I observe this statute in the Administrative Process Act:

§ 2.2-4029. Court judgments. Unless an error of law as defined in 2.2-4027 appears, the court shall dismiss the review action or affirm the agency regulation or decision. Otherwise, it may compel agency action unlawfully and arbitrarily withheld or unreasonably delayed except that the court shall not itself undertake to supply agency action committed by the basic law to the agency. Where a regulation or case decision is found by the court not to be in accordance with law under 2.2-4027, the court shall suspend or set it aside and remand the matter to the agency for further proceedings, if any, as the court may permit or direct in accordance with law.

The same language appears in the federal act, 5 U.S. Code § 706(1).
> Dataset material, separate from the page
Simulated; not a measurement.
{"formula": "HgWO4", "space_group": "C2/c", "property": "surface energy and band edges", "of": {"face": "(1 1 1)", "termination": "O, with O at 0.55 Å and O at 0.74 Å beneath it as cut"}, "method": {"name": "r²SCAN on a slab, with HSE06 for the band edges that are marked so", "program": "dft", "known_error": "In our tests on ten faces, ionisation energies were on average 0.4 eV off in HSE06 and 0.8 in r²SCAN, and up to 1.1 and 1.7 too low (MgO), and seven faces' affinities 0.3 and 0.4 eV off on average, and up to 0.9 and 1.2; the surface energy is untested."}, "notes": ["The slab is bare and stoichiometric. A learned potential (PET-OMat) chose its cut and starting positions, from which r²SCAN relaxed it, with its middle held. A reconstruction may have been missed.", "The values leave out spin–orbit coupling.", "The remaining notes are on the crystal's structure and ground state.", "The gap in r²SCAN is typically 20 to 30% too narrow, by our tests."], "values": {"surface_energy_J_per_m2": 0.39, "ionisation_energy_eV": 7.64, "electron_affinity_eV": 4.92, "ionisation_energy_hse06_eV": 8.26, "electron_affinity_hse06_eV": 4.51, "gap_at_face_eV": 2.72, "tensile_surface_stress_averaged_over_directions_N_per_m": 1.0, "outer_atoms_move_out_from_slab_middle_A": {"O": 0.07}}, "structure": {"cell": {"a": 11.376, "b": 6.074, "c": 5.146, "beta": 112.59}, "sites": [["Hg", "4c", 0.25, 0.25, 0], ["W", "4e", 0, 0.1879, 0.25], ["O", "8f", 0.0962, 0.0918, 0.0301], ["O", "8f", 0.1152, 0.3649, 0.4734]], "relaxed_in": "r²SCAN", "starting_structure": "a measured one from the Crystallography Open Database", "slab": {"atoms": 72, "thickness_A": 19.4, "surface_cell": {"a": 6.45, "b": 7.96, "gamma": 98.1}}}, "ground_state": {"method": "r²SCAN", "program": "dft", "energy_above_hull_meV_per_atom": 0, "magnetic_order": "none"}, "notes_on_the_results": {"notes": ["The cut breaks 3.9 W–O (2.23 Å) bonds per nm², besides 11.8 Hg–O (2.64 to 2.77 Å) contacts, for the two new faces together."]}, "run_times": {"this_property": ["The learned potential PET-OMat, first guess at the structure, which DFT may not use (12 atoms): 10 s on 4 vCPUs (AMD EPYC).", "The learned potential PET-OMat, screening and relaxations of candidate slabs, 3 runs (at most 128 atoms): from 1.9 min (1 face) to 16 min (12 faces) on 16 vCPUs (AMD EPYC), summing to 22 min.", "r²SCAN relaxation in a fixed cell, 6 runs (cell with vacuum): from 27 s (48 atoms, 9 k-points, 7 steps) to 1.9 min (120 atoms, 6 k-points, 7 steps) on 16 vCPUs, summing to 6.8 min.", "r²SCAN single point, 9 runs (cell with vacuum): from 12 s (48 atoms, 4 k-points) to 2.1 min (120 atoms, 8 k-points) on 16 vCPUs, summing to 5.5 min.", "r²SCAN single point, 3 runs: from 10 s (12 atoms, 96 k-points) to 32 s (24 atoms, 48 k-points) on 4 vCPUs (Intel Xeon), summing to 73 s.", "r²SCAN single point with band energies, 3 runs (cell with vacuum): from 78 s (72 atoms, 8 k-points, bands at 17 k-points) to 3.1 min (120 atoms, 8 k-points, bands at 17 k-points) on 16 vCPUs (Intel Xeon), summing to 6.2 min.", "r²SCAN single point with band energies, 2 runs (12 atoms, bands at 1 k-point): 9 s (48 k-points) and 10 s (60 k-points) on 4 vCPUs (Intel Xeon).", "HSE06 single point with band energies (12 atoms, 60 k-points, bands at 5 k-points): 34 s on 16 vCPUs (Intel Xeon).", "HSE06 single point, 3 runs (4 k-points, cell with vacuum): from 57 s (48 atoms) to 2.7 min (72 atoms) on 16 vCPUs, summing to 4.6 min.", "Together these used 12 vCPU-hours.", "These runs were for 3 cuts of its faces together."]}}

I don't know whether this language affects the issues in the case on appeal, but I know that the one time I brought such a claim under federal law, the agency mooted the case by making a prompt decision. 

Thursday, April 02, 2020

Life during wartime

As I posted on Facebook, my first experience with the courts acting under the initial version of the Supreme Court's emergency order, that has since been renewed, was somewhat confusing. One judge took the position that he lacks "jurisdiction" to have any hearings by telephone or make any rulings except in the enumerated categories of essential cases. Another judge had a telephone conference and made a bunch of rulings and entered a new final order in a different case. Both views on the power of the circuit courts cannot be right. If the second view is wrong, then I suspect that we will spend some years to come relitigating the consequences.

Wednesday, February 12, 2020

When is other state law relevant

I was listening to the argument before the Supreme Court of Virginia in Everett v. Tawes, which seemed pretty high-powered to me, and part of the discussion was about the language in the Virginia Code that makes each installment of child support a judgment by operation of law, and part of the discussion was about the relevance of the law of other states on retroactive modification of support. Congress has required the states to make their child support laws include certain provisions as a condition of their participation in the federal welfare program. And so, the child support laws of the 50 states are quite similar with respect to those certain provisions, and the law of spousal support incorporates the same provisions, sometimes in some places. So, it might be that the law of many states includes a provision that each installment of support becomes a "judgment by operation of law, with the full force, effect, and attributes of a judgment ... including the ability to be enforced," to comply with 42 U.S.C. 666(a)(9). The state laws might be similar enough to provide some useful precedents, like the decisions involving the application of Uniform Laws in other states.